1

Use Case

I want to use regex to grab a very small part of json data with unknown location. Although Python has a json library, parsing all json data is slow. The json data has regular format.

Goal

For each occurrence of 1001, I want to grab content in the innermost braces that enclose the occurrence

Code

import re
x = r'{123:{"a":100, "asdf":"example.com","at":1001},'\
    '47289:{"a":20, "asdf":"test.org","at":20},}'
regex = r'{(.*?)1001(.*?)}'
print(re.match(regex, x).group(1))

Desired Result

{"a":100, "asdf":"example.com","at":1001}

Actual Result

123:{"a":100, "asdf":"example.com","at":

Questions

How to do this? How to do this fast?

duh1234
  • 13
  • 2
  • @Pedro Lobito: I was thinking about compile once and then run on many json. This answer https://stackoverflow.com/questions/21808913/using-json-or-regex-when-processing-tweets gave me the idea that regex is faster in some cases. – duh1234 Dec 21 '18 at 05:32
  • I doubt about https://stackoverflow.com/questions/21808913/using-json-or-regex-when-processing-tweets even if it's the accepted answer. You may want to profile both options to see which one's faster. – Pedro Lobito Dec 21 '18 at 05:35

1 Answers1

1

Don't use .*?, it will match any characters, including {. Use [^{]*? instead.
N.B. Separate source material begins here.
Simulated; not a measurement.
{"formula": "CaWO4", "space_group": "I4_1/a", "property": "an insulator's quasiparticle gap, as photoemission measures it", "method": {"name": "G₀W₀, starting from the crystal as relaxed in r²SCAN", "program": "dft", "settings": {"start": "HSE06"}, "as_run": ["G₀W₀ from HSE06, by the DFT code, on the structure that r²SCAN relaxed in the DFT code, with the screening's full dependence on frequency and without spin–orbit coupling or phonons."], "by_quantity": ["band gap, least direct gap: G₀W₀ from HSE06"], "in_general": "One step of many-body perturbation theory corrects a starting functional's band edges for screened exchange and correlation. Excitons, phonons and spin–orbit coupling, which usually lower absorption edges, are left out. Started from r²SCAN it averaged 0.1 eV above 24 simple solids' measured gaps, and started from HSE06 0.3, scattering by 0.2. From r²SCAN, shallow filled d levels left gaps too narrow, by 1.4 eV in CuCl and 0.5 in ZnO, probably partly because our basis is incomplete. The DFT code calculates the quasiparticle levels. Our own scripts extrapolate them in plane waves and k-points, interpolate the corrections onto the crystal's denser bands, and for heavy atoms may estimate spin–orbit coupling from its effect in r²SCAN."}, "notes": ["G₀W₀ from HSE06, by the DFT code, on the structure that r²SCAN relaxed in the DFT code, with the screening's full dependence on frequency and without spin–orbit coupling or phonons."], "structure": {"origin_choice": 2, "cell": {"a": 5.241, "c": 11.345}, "sites": [["Ca", "4a", 0, 0.25, 0.125], ["W", "4b", 0, 0.25, 0.625], ["O", "16f", 0.1539, 0.0086, 0.7109]], "relaxed_in": "r²SCAN", "starting_structure": "a measured one from the Crystallography Open Database"}, "values": {"band_gap_by_G₀W₀_from_HSE06_in_eV": 6.9, "least_direct_gap_by_G₀W₀_from_HSE06_in_eV": 6.9, "excess_of_the_least_direct_gap_over_the_band_gap_by_G₀W₀_from_HSE06_in_eV": 0}, "notes_on_the_results": {"notes": ["Band gap by G₀W₀: 6.90 eV, direct, at Γ. Other k-points, in another valley or along a flat band, lie so near an edge in energy that whether the gap is direct is too close to tell. Taken at face value, the valence band is 0.02 eV lower at a point near k = (0, 0, 0.5) than at Γ. Here k is in the reciprocal axes of the conventional cell.", "In HSE06, G₀W₀'s two edge states lie 5.70 eV apart. With bare exact exchange in place of HSE06's exchange and correlation they would lie 14.8 eV apart, so screening takes back 7.9 eV. The quasiparticles' weights Z are 0.79 at the top and 0.83 at the bottom.", "Convergence: 32 k-points, with the screening and the empty bands cut off at 100 eV, give an unconverged 6.75 eV. Extrapolating the mesh, from 16 and 32 points, changes that by 0.00 eV. Extrapolating the basis, by runs with harder PAW files and cutoffs of up to 260 eV on a coarser mesh, from r²SCAN, and by a remainder that is fitted to higher cutoffs in small cells, changes it by +0.16 eV. The numerical error is about ±0.07 eV, mostly from the basis.", "Spin–orbit coupling narrows r²SCAN's gap by 0.04 eV."], "on_the_method": {"caveats": ["The numerical error is about ±0.07 eV, mostly from the basis."], "uncertainty_of_the_calculation": {"band gap": "0.07 eV"}}}, "run_times": {"this_calculation": ["G₀W₀@HSE06 quasiparticle energies with their ground state, 2 runs (12 atoms, 402 bands, 100 eV screening cutoff): 3.4 min (16 k-points) and 7.8 min (32 k-points) on 4 vCPUs (Intel Xeon).", "G₀W₀@r²SCAN quasiparticle energies with their ground state, 2 runs (12 atoms, 16 k-points): 2.1 min (402 bands, 100 eV screening cutoff) and 3.5 min (443 bands, 105 eV screening cutoff) on 4 vCPUs (Intel Xeon).", "G₀W₀@r²SCAN quasiparticle energies with their ground state, 2 runs (12 atoms, 16 k-points): 8.5 min (812 bands, 165 eV screening cutoff) and 14 min (1,545 bands, 260 eV screening cutoff) on 16 vCPUs (Intel Xeon).", "r²SCAN single point with band energies (12 atoms, 75 k-points, bands at 5 k-points): 11 s on 4 vCPUs (Intel Xeon).", "r²SCAN+SOC single point with band energies (12 atoms, 75 k-points, with a search for the band edges over many further k-points): 33 s on 16 vCPUs (Intel Xeon).", "Together these used 7.2 vCPU-hours."]}}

You also need to use re.search(), not re.match(), since match() only matches at the beginning of the string. See What is the difference between re.search and re.match?.

And to get the entire match, use .group(0). .group(1) just returns the part that matches [^}]*?.

import re
x = r'{123:{"a":100, "asdf":"example.com","at":1001},'\
    '47289:{"a":20, "asdf":"test.org","at":20},}'
regex = r'{([^{]*?)1001(.*?)}'
print(re.search(regex, x).group(0))

Making it non-greedy doesn't solve the problem, because matching goes left-to-right. So { will match the first {, then .* will match everything until 1001, which includes the inner {.

It works as expected for the second group because the non-greedy quantifier stops before the first }, since it's working left-to-right.

Barmar
  • 741,623
  • 53
  • 500
  • 612